Geometric ergodicity of the Random Walk Metropolis with position-dependent proposal covariance

TL;DR

This paper investigates how using a position-dependent covariance matrix in the Metropolis-Hastings algorithm affects its ergodicity, showing that tailored choices can improve convergence properties especially in complex tail behaviors.

Contribution

It demonstrates that adaptive covariance matrices can enhance geometric ergodicity of the Metropolis-Hastings algorithm under various tail conditions, extending previous results for fixed proposals.

Findings

Unbounded growth of proposal variance in tails can ensure geometric ergodicity for heavy-tailed distributions.

Properly chosen $G(x)$ can achieve geometric ergodicity on narrow ridges, unlike standard RWM.
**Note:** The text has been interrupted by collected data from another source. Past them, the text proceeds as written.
Machine-learning estimates for known or invented materials.

| Compound | Space group | System | Method | Remark | Transition level above valence band (0/-1) [eV] |
|---|---|---|---|---|---|
| lead niobate | Pnma, no. 62 | Oᵢ center | ML-r2SCAN with HSE06 band edges | further charges may be stable | 1.68 |
| strontium zinc nitride (Sr₂ZnN₂) | I4/mmm, no. 139 | Mo_N center | ML-HSE06 | further charges may be stable | 1.54 |
| GeMo₂O₂S₆W | P-1, no. 2 | V_S center | ML-HSE06 | further charges may be stable | 1.19 |
| AsCsS₃ | P2₁, no. 4 | V_Cs center | ML-HSE06 | further charges may be stable | 0.47 |
| lanthanum(III) selenite | Pnma, no. 62 | Cl_O center | ML-r2SCAN with HSE06 band edges | further charges may be stable | 2.63 |
| As₃SbSi₂Zn₂ | C2, no. 5 | Li_Zn center | ML-r2SCAN with HSE06 band edges | further charges may be stable | 0.02 |
| Mg2C | Fm-3m | Mn on C's site | ML-HSE06 | further charges may be stable | 1.15 |
| Rb2AsO3F | Pnma | interstitial O | ML-r2SCAN+rVV10 with HSE06 band edges | further charges may be stable | 3.11 |
| strontium monofluorophosphate | P2₁/c, no. 14 | In_Sr center | ML-r2SCAN+rVV10 with HSE06 band edges | further charges may be stable | 3.98 |
| P₂S₆Zn | C2/c, no. 15 | O_S center | ML-r2SCAN with HSE06 band edges | further charges may be stable | 2.68 |
| AlN | P63mc | Ti on Al's site | ML-r2SCAN | further charges may be stable | 5.00 |
| distrontium stannate | Cmce, no. 64 | Al_Sn center | ML-HSE06 | further charges may be stable | 1.04 |
| LaP7 | P21/c | Si on P's site | ML-HSE06 | further charges may be stable | 0.40 |
| CdSiAsP | Cc | C on As's site | ML-r2SCAN with HSE06 band edges | further charges may be stable | 0.00 |
| SrZnO2 | Pnma | N on O's site | ML-r2SCAN with HSE06 band edges | further charges may be stable | 2.11 |
| As₂Pt₃S₈ | P-3m1, no. 164 | V_Pt center | ML-HSE06 | further charges may be stable | 0.94 |
| Ca3HfZr2N6 | C2/m | Pt on Ca's site | ML-DD-RSH-CAM | further charges may be stable | 1.27 |
| elpasolite Cs₂ErF₆Na | - | V_Er center | ML-HSE06 | further charges may be stable; 4f levels left out | 2.17 |
| scandium gallium fluoride (ScGa₂F₉) | I-43d, no. 220 | O_F center | ML-HSE06 | further charges may be stable | 4.30 |
| Sc4In2O9 | P-3c1 | N on O's site | ML-r2SCAN with HSE06 band edges | further charges may be stable | 2.20 |
| barium tin phosphide (Ba₃Sn₂P₄) | P2₁/c, no. 14 | C_P center | ML-HSE06 | further charges may be stable | 0.50 |
| Ba8Al10O5(BO3)12 | P-1 | interstitial O | ML-HSE06 | further charges may be stable | 2.60 |
| scandium oxide fluoride | R-3, no. 148 | F_O center | ML-DD-RSH-CAM | further charges may be stable | 7.59 |
| PtGeSe | Pca21 | I on Se's site | ML-r2SCAN with HSE06 band edges | further charges may be stable | 1.05 |
| calcium difluoride | Pnma, no. 62 | O_F center | ML-r2SCAN with HSE06 band edges | further charges may be stable | 4.31 |
| potassium sodium lithium phosphide (K₉Na₃Li₁₂P₈) | P3m1, no. 156 | Si_P center | ML-r2SCAN+rVV10 with HSE06 band edges | further charges may be stable | 0.95 |
| Ag₂GeS₄Sn | Pmn2₁, no. 31 | Cl_S center | ML-HSE06 | further charges may be stable | 1.43 |
| silver beryllium tin sulfide (Ag₂BeSnS₄) | I-4, no. 82 | vanadium replacing tin | ML-r2SCAN with HSE06 band edges | further charges may be stable | 1.21 |
| lutetium gallium sulfide (Lu₅GaS₉) | P-1, no. 2 | Mg_Lu center | ML-r2SCAN with HSE06 band edges | further charges may be stable | 0.45 |
| copper indium gallium oxide (Cu₂InGaO₄) | P-3m1, no. 164 | N_O center | ML-r2SCAN with HSE06 band edges | further charges may be stable | 0.61 |
| silver niobium sulfide (Ag₃NbS₄) | P-43m, no. 215 | W_Nb center | ML-DD-RSH-CAM | further charges may be stable | 2.77 |
| silicon dicarbide | P4₃2₁2, no. 96 | B_C center | ML-r2SCAN | further charges may be stable | 0.65 |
Estimates from a network trained on simulations for possibly hypothetical materials:

Crystal; Theory; Remark; Formation energy [eV/atom]
amorphous P₅₉C₃₃H₈ (mass density 2.341 g cm⁻³); ML-r2SCAN+rVV10; a learned potential made the glass; 0.20
amorphous In36Se64; ML-r2SCAN+rVV10; a learned potential made the glass; -0.54
amorphous As₄₃Te₄₁Si₁₆; ML-r2SCAN+rVV10; a learned potential made the glass; 0.07
amorphous Nb₂O₅-TiO₂-WO₃-SiO₂ (molar ratio 48.1:26.7:14.8:10.4); ML-r2SCAN+rVV10; a learned potential made the glass; -2.84
amorphous In₀.₇W₀.₃O₀.₅₂N₀.₉₆; ML-r2SCAN+rVV10; a learned potential made the glass; -0.92
amorphous B₂O₃-La₂O₃ (41 mol% La₂O₃, balance B₂O₃); ML-r2SCAN+rVV10; a learned potential made the glass; -3.16
amorphous Hf50Si30Y20 oxynitride with 24% N; ML-r2SCAN+rVV10; a learned potential made the glass; -3.03
amorphous Nb30Te29Mo25W16 oxide; ML-r2SCAN+rVV10; a learned potential made the glass; -2.14
amorphous Si74Hf22Ti4 oxide; ML-r2SCAN+rVV10; a learned potential made the glass; -3.12
amorphous GeO₂-B₂O₃ (molar ratio 95.3:4.7); ML-r2SCAN+rVV10; a learned potential made the glass; -1.77
amorphous Te₆₉Si₁₆Sb₈Ge₇; ML-r2SCAN+rVV10; a learned potential made the glass; 0.04
amorphous Si₆₂Ge₂₀B₁₄Hf₄; ML-r2SCAN; a learned potential made the glass; 0.22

# Learned estimates of DFT results for possibly hypothetical materials (not simulated directly)

* Pa-3 CuS2(110) on Pnma CaSnO3(001): ML-r2SCAN+rVV10 with HSE06 band edges (remark: this method failed a lab check) electron barrier 1.47 eV
* tetragonal KrF2(112) covered by orthorhombic IrGe(001): ML-r2SCAN+rVV10 with HSE06 band edges (remark: this method failed a lab check) electron barrier 1.07 eV
* SiC(110) (F-43m) covered by tetragonal Ni3P(110): ML-r2SCAN+rVV10 with HSE06 band edges (remark: this method failed a lab check) electron barrier 0.71 eV
* Fd-3m ZrW2(111) on P41212 SiO2(001): ML-r2SCAN+rVV10 with HSE06 band edges (remark: this method failed a lab check) electron barrier 2.76 eV
* PbFCl-type LaSF(001) covered by tetragonal FePt(100): ML-r2SCAN+rVV10 with HSE06 band edges (remark: this method failed a lab check) electron barrier -0.09 eV
* half-Heusler TmNiSb(110) covered by hexagonal ScB2(11-20): ML-r2SCAN+rVV10 with HSE06 band edges (remark: this method failed a lab check; 4f levels left out) electron barrier 0.17 eV
* monoclinic Ga2S3(010) covered by tetragonal Mo2B(001): ML-r2SCAN+rVV10 with HSE06 band edges (remark: this method failed a lab check) electron barrier 1.21 eV
* tetragonal HgCdTe2(100) [zincblende (110)] covered by rock-salt HoAs(100): ML-r2SCAN+rVV10 with HSE06 band edges (remark: this method failed a lab check; 4f levels left out) electron barrier -0.09 eV
* P63/mmc Pt2B(0001) on I-42d ZnGeP2(110): ML-r2SCAN+rVV10 with HSE06 band edges (remark: this method failed a lab check) electron barrier 1.12 eV
* P6222 NbGe2(10-11) on P21/c HfO2(11-1), fit 2: ML-r2SCAN+rVV10 with HSE06 band edges (remark: this method failed a lab check) electron barrier 1.88 eV
* orthorhombic PtO2(110) covered by orthorhombic Pt3Ge2(100): ML-r2SCAN+rVV10 with HSE06 band edges (remark: this method failed a lab check) electron barrier 0.89 eV
* perovskite GdScO3(110) covered by orthorhombic V3B4(001): ML-r2SCAN+rVV10 with HSE06 band edges (remark: this method failed a lab check; 4f levels left out) electron barrier 2.27 eV
* tetragonal CdGeAs2(110) covered by fcc Au(111): ML-r2SCAN+rVV10 with HSE06 band edges (remark: this method failed a lab check) electron barrier 0.04 eV
* half-Heusler LiZnN(110) covered by WC-type MoP(10-11): ML-r2SCAN+rVV10 with HSE06 band edges (remark: this method failed a lab check) electron barrier 0.33 eV
* rhombohedral Al2O3(01-12) covered by WC-type MoP(10-10): ML-r2SCAN+rVV10 with HSE06 band edges (remark: this method failed a lab check) electron barrier 3.91 eV
* Pm-3m HoTl(110) on P21/c La2Si2O7(001): ML-r2SCAN+rVV10 with HSE06 band edges (remark: this method failed a lab check; 4f levels left out) electron barrier 2.06 eV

# Estimates from a network trained on simulations

ML-HSE06 run on KCaZrF7 [Cmcm], (150) surface, from the bulk band edges finished: ionization energy = 10.13 eV
ML-HSE06 run on Ba2PbAmO6 [P-1, No. 2], (001) facet, from the bulk band edges finished: ionization energy = 4.21 eV
ML-HSE06 run on CuNb2F12 [P-1, No. 2], (100) facet, from the bulk band edges finished: ionization energy = 10.77 eV
ML-HSE06 run on BaGa2As2O7 [Pnma, No. 62], (001) facet, from the bulk band edges finished: ionization energy = 6.38 eV
ML-r²SCAN run on DyInO3 [P63cm], (10-10) surface, from the bulk band edges (remark: 4f levels left out) finished: ionization energy = 5.69 eV
ML-HSE06 run on K2Cr(SO4)2·6H2O [P21/c], (010) surface, from the bulk band edges finished: ionization energy = 4.81 eV
ML-HSE06 run on SrYInTe4 [P2_1/m, No. 11], (10-1) facet, from the bulk band edges finished: ionization energy = 4.70 eV
ML-HSE06 run on In3PSe2S [Pmn2_1, No. 31], (010) facet, from the bulk band edges finished: ionization energy = 6.18 eV
ML-r²SCAN run on TlNO2 [P3_121, No. 152], (01-12) facet, from the bulk band edges finished: ionization energy = 5.57 eV
ML-HSE06 run on Ba4Zn(CN2)4Br2 [P2_1/c, No. 14], (001) facet, from the bulk band edges finished: ionization energy = 5.56 eV
ML-r²SCAN run on Na2Mg3B4Mo8O34 [P-1, No. 2], (1-12) facet, from the bulk band edges finished: ionization energy = 8.20 eV
ML-HSE06 run on Ag2HgSnS4 [I-42m], (110) surface, from the bulk band edges finished: ionization energy = 6.42 eV
ML-HSE06 run on K2FeNp3O12 [P-1], (010) surface, from the bulk band edges finished: ionization energy = 6.15 eV
ML-HSE06 run on FrCsSn2Cl6 [P6_3/mmc, No. 194], (10-10) facet, from the bulk band edges finished: ionization energy = 5.32 eV
ML-HSE06 run on TiCr2Te2O10 [P-1, No. 2], (001) facet, from the bulk band edges finished: ionization energy = 6.26 eV
ML-r²SCAN run on CsInP2O7 [P2_1/c, No. 14], (112) facet, from the bulk band edges finished: ionization energy = 7.61 eV
ML-r²SCAN run on tetragonal Al2S3, (112) facet, from the bulk band edges finished: ionization energy = 6.45 eV
ML-r²SCAN run on KTl2PaF8 [I-4m2, No. 119], (310) facet, from the bulk band edges finished: ionization energy = 7.12 eV
ML-r²SCAN run on Sc2Cr3O12 [Fmm2, No. 42], (100) facet, from the bulk band edges finished: ionization energy = 8.47 eV
ML-r²SCAN run on RbNiIO6 [P312, No. 149], (11-20) facet, from the bulk band edges finished: ionization energy = 7.34 eV
ML-HSE06 run on BaCdS2 [Pmn2_1, No. 31], (100) facet, from the bulk band edges finished: ionization energy = 5.39 eV
ML-HSE06 run on Ba2ZnF6 [I4/mmm, No. 139], (110) facet, from the bulk band edges finished: ionization energy = 8.46 eV
ML-HSE06 run on BaMo3O10 [P21/c], (001) surface, from the bulk band edges finished: ionization energy = 8.10 eV
ML-HSE06 run on CaLa2MoO6 [P21/c], (010) surface, from the bulk band edges finished: ionization energy = 4.25 eV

Task: estimate the ML-r2SCAN+rVV10 with HSE06 band edges result for trigonal boria-structured B2O3(01−11) with a Pb(111) overlayer.
Answer: n-SBH 2.6 eV

Q: What does ML-r2SCAN+rVV10 with HSE06 band edges give for calcite-structured MgCO3(10−14) with an Ir(111) overlayer?
A: The n-SBH is 3.3 eV.

Q: What does ML-r2SCAN+rVV10 with HSE06 band edges give for rutile-structured MgF2(110) with a CuPd(110) overlayer?
A: The n-SBH is 3.2 eV.

Task: estimate the ML-r2SCAN+rVV10 with HSE06 band edges result for Ir(001) on KCl(001) (rock salt structure).
Answer: n-SBH 3.2 eV

Q: What does ML-r2SCAN+rVV10 with HSE06 band edges give for wurtzite-structured BeO(11−20) with a Pb(001) overlayer?
A: The n-SBH is 4.7 eV.

Task: estimate the ML-r2SCAN+rVV10 with HSE06 band edges result for SiO2(100) (rutile type) with a Pt(001) overlayer.
Answer: n-SBH 3.2 eV

Task: estimate the ML-r2SCAN+rVV10 with HSE06 band edges result for lithium niobate-structured LiTaO3(11−20) with an Ag(111) overlayer.
Answer: n-SBH 1.2 eV

Q: What does ML-r2SCAN+rVV10 with HSE06 band edges give for wurtzite-structured ZnO(10−10) with a Sn(100) overlayer?
A: The n-SBH is -0.2 eV.

Task: estimate the ML-r2SCAN+rVV10 with HSE06 band edges result for K(110) on BaO(110) (rock salt structure).
Answer: n-SBH 0.2 eV

Task: estimate the ML-r2SCAN+rVV10 with HSE06 band edges result for lithium niobate-structured LiTaO3(11−20) with a Tl(0001) overlayer.
Answer: n-SBH 0.9 eV

Task: estimate the ML-r2SCAN+rVV10 with HSE06 band edges result for M′-fergusonite-structured YTaO4(−111) with a Sb(0001) overlayer.
Answer: n-SBH 2.0 eV

Q: What does ML-r2SCAN+rVV10 with HSE06 band edges give for Ga2O3(100) (β-gallia type) with a CoAl(110) overlayer?
A: The n-SBH is 0.3 eV.

Q: What does ML-r2SCAN+rVV10 with HSE06 band edges give for Tl(0001) on YAlO3(001) (orthorhombic perovskite structure)?
A: The n-SBH is 3.3 eV.

Task: estimate the ML-r2SCAN+rVV10 with HSE06 band edges result for C(110) (diamond type) with a TiAl(101) overlayer.
Answer: n-SBH 4.2 eV

Task: estimate the ML-r2SCAN+rVV10 with HSE06 band edges result for TiO2(101) (anatase type) with a Hf(0001) overlayer.
Answer: n-SBH 0.0 eV

Task: estimate the ML-r2SCAN+rVV10 with HSE06 band edges result for Cu3Au(111) on LiF(001) (rock salt structure).
Answer: n-SBH 6.4 eV

Task: estimate the ML-r2SCAN+rVV10 with HSE06 band edges result for M′-fergusonite-structured YTaO4(−111) with a Rh(111) overlayer.
Answer: n-SBH 2.3 eV

Task: estimate the ML-r2SCAN+rVV10 with HSE06 band edges result for Ir(111) on K-ended KMgF3(001) (cubic perovskite structure).
Answer: n-SBH 6.2 eV

Task: estimate the ML-r2SCAN+rVV10 with HSE06 band edges result for Fe(110) on Sr-ended SrHfO3(101) (orthorhombic perovskite structure).
Answer: n-SBH 2.0 eV

Q: What does ML-r2SCAN+rVV10 with HSE06 band edges give for scheelite-structured SrMoO4(112) with a Mo(110) overlayer?
A: The n-SBH is 0.8 eV.

Task: estimate the ML-r2SCAN+rVV10 with HSE06 band edges result for rock salt-structured NaF(110) with a CoAl(110) overlayer.
Answer: n-SBH 2.8 eV

Task: estimate the ML-r2SCAN+rVV10 with HSE06 band edges result for Al3Sc(111) on Sr2TiO4(001) (K2NiF4 structure).
Answer: n-SBH -0.1 eV

Q: What does ML-r2SCAN+rVV10 with HSE06 band edges give for Ti(0001) on ZrO2(001) (tetragonal zirconia structure)?
A: The n-SBH is 0.9 eV.

Task: estimate the ML-r2SCAN+rVV10 with HSE06 band edges result for Ca-ended orthorhombic perovskite-structured CaZrO3(010) with an Ag(111) overlayer.
Answer: n-SBH 2.5 eV

Q: What does ML-r2SCAN+rVV10 with HSE06 band edges give for Pt(001) on CaZrO3(001) (orthorhombic perovskite structure)?
A: The n-SBH is 2.6 eV.

Q: What does ML-r2SCAN+rVV10 with HSE06 band edges give for lithiophosphate-structured Li3PO4(010) with a Cu(001) overlayer?
A: The n-SBH is 4.1 eV.

Q: What does ML-r2SCAN+rVV10 with HSE06 band edges give for rock salt-structured NaCl(001) with a Pb(111) overlayer?
A: The n-SBH is 2.8 eV.

Q: What does ML-r2SCAN+rVV10 with HSE06 band edges give for fluorite-structured CaF2(110) with an Au(111) overlayer?
A: The n-SBH is 5.5 eV.

Q: What does ML-r2SCAN+rVV10 with HSE06 band edges give for Cd(0001) on LiTaO3(11−20) (lithium niobate structure)?
A: The n-SBH is 0.8 eV.

Q: What does ML-r2SCAN+rVV10 with HSE06 band edges give for C(111) (diamond type) with a CoAl(110) overlayer?
A: The n-SBH is 4.0 eV.

Q: What does ML-r2SCAN+rVV10 with HSE06 band edges give for Hf-ended orthorhombic perovskite-structured SrHfO3(101) with a CuZn(110) overlayer?
A: The n-SBH is 2.7 eV.

Q: What does ML-r2SCAN+rVV10 with HSE06 band edges give for shcherbinaite-structured V2O5(001) with a Rh(001) overlayer?
A: The n-SBH is 0.5 eV.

Growth rate of proposal variance must be controlled to avoid high rejection rates.

Abstract

We consider a Metropolis--Hastings method with proposal $\mathcal{N}(x, hG(x)^{-1})$, where $x$ is the current state, and study its ergodicity properties. We show that suitable choices of $G(x)$ can change these compared to the Random Walk Metropolis case $\mathcal{N}(x, h\Sigma)$, either for better or worse. We find that if the proposal variance is allowed to grow unboundedly in the tails of the distribution then geometric ergodicity can be established when the target distribution for the algorithm has tails that are heavier than exponential, but that the growth rate must be carefully controlled to prevent the rejection rate approaching unity. We also illustrate that a judicious choice of $G(x)$ can result in a geometrically ergodic chain when probability concentrates on an ever narrower ridge in the tails, something that is not true for the Random Walk Metropolis.